## TASK DIRECTIONS
In the excerpt on failure detection below, why may T_timeout be extended using dynamic adaptive methods? Answer in one to three sentences.

Since the global clock is not available, processes obtain their respective local time, and usually take time fragments as the basis for timing, e.g., start timing after entering the detection phase. The time progress can be described by the macroscopic time t, and the set of local time read by the processes individually is denoted as \(D(t)=\{d_1(t),\ldots ,d_n(t)\}\). D(t) has the following properties:

  • \(t=\text{ max}_{i}(D(t))\). That is, t starts timing with the first process that enters the current detection phase.

  • \(d(t+\vartriangle {t})=d(t)+\vartriangle {t}\)

In the detection of epoch k, using the set \(A(k,t)=\{a_{1}(k,t),\ldots ,a_{n}(k,t)\}\) denotes the actual arrival state of the process at time t,\(Arr_{i}(k,t)\) denotes that process \(p_{i}\) has arrived at time t, \(\lnot Arr_{i}(k,t)\) then denotes that process \(p_{i}\) has not arrived at time t. For the set A(kt) we have:

$$\begin{aligned} a_{i}(k,t)=I_{Arr_{i}(k,t)}=\left\{ \begin{matrix} 1 \quad Arr_{i}(k,t) \\ 0 \quad \lnot Arr_{i}(k,t) \end{matrix}\right. \end{aligned}$$
(1)

Similarly, \(A'(k,t)=\{a'_{1}(k,t),\ldots ,a'_{n}(k,t)\}\) denotes the arrival status of the process being detected.

Lagging processes are identified based on the fact that when a sufficient number of processes have reached the detection phase and all have waited long enough, if there are still processes that have not arrived, the processes that have arrived determine the processes that have not arrived as “Lagging” processes. The determination of failure is implemented with the help of local timing and global counting among processes that have arrived. In order to explain the conditions in detail, the following parameters are listed:

  • \(\circ\) \(R_\mathrm{release}\) is the minimum release ratio, assuming that there are M processes participating in this detection. The number of processes that have arrived at the detection phase must be at least \(R_\mathrm{release} \times M\) before they can be released.

  • \(\circ\) \(T_\mathrm{release}\) is the minimum release time, the number of arrived processes exceeds \(R_\mathrm{release} \times M_k\), but is less than \(M_k\). If all arrived processes are waiting for more than \(T_\mathrm{release}\), they can pass the detection phase. That is, in the detection epoch e, if \(\lnot Arr_{i}(k,t) \ne \varnothing\), condition \(for \forall p_{i} \in Arr_{i}(k,t), d_{i}(k,t)>T_\mathrm{release}\) must be met to determine failure of processes.

  • \(\circ\) \(T_\mathrm{timeout}\). If execution exceeds \(T_\mathrm{timeout}\) during the detection phase, the detection is time-out. The program exits the failure detection and reports an error. \(T_\mathrm{timeout}\) is used to avoid some situations that the detector cannot handle that lead to exceeding the expected detection time. Generally \(T_\mathrm{timeout}\) will be much longer than the time necessary for the collective communication to complete. In order to ensure that the program can complete the detection as much as possible, the \(T_\mathrm{timeout}\) can also be extended appropriately using dynamic adaptive methods.

## DATA

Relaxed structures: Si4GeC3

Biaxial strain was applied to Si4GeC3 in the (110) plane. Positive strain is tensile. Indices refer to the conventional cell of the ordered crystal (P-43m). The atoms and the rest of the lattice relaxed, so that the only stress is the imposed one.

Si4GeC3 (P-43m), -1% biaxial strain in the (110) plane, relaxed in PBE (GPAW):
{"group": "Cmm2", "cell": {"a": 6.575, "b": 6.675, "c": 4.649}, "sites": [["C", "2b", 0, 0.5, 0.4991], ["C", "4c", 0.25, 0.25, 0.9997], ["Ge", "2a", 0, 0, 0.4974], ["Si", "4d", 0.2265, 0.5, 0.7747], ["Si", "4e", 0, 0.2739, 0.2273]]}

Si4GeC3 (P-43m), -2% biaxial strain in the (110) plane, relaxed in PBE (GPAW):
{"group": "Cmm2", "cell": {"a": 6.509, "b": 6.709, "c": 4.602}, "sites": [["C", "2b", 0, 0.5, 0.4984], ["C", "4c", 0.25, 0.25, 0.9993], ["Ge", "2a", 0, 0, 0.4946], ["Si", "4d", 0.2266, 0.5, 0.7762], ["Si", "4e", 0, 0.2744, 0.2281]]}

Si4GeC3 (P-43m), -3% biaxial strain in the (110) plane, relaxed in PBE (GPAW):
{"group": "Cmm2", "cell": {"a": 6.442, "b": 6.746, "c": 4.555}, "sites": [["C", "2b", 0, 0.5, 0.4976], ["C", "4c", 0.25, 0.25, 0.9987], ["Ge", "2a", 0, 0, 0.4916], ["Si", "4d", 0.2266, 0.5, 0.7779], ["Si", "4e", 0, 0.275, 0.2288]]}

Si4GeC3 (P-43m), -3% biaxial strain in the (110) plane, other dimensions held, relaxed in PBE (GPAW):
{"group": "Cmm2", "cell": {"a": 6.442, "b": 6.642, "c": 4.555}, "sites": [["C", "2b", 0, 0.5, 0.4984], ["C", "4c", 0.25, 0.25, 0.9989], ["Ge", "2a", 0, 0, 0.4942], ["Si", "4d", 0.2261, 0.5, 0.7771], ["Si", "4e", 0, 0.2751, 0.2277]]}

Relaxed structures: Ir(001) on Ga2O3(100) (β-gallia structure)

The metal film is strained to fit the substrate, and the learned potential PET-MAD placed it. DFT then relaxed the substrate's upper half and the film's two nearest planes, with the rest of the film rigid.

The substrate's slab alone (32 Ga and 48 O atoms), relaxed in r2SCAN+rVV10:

## SOLUTION
It may be extended so that the program can complete the detection as much as possible. When execution passes T_timeout during the detection phase, the detection times out, and the program exits failure detection and reports an error.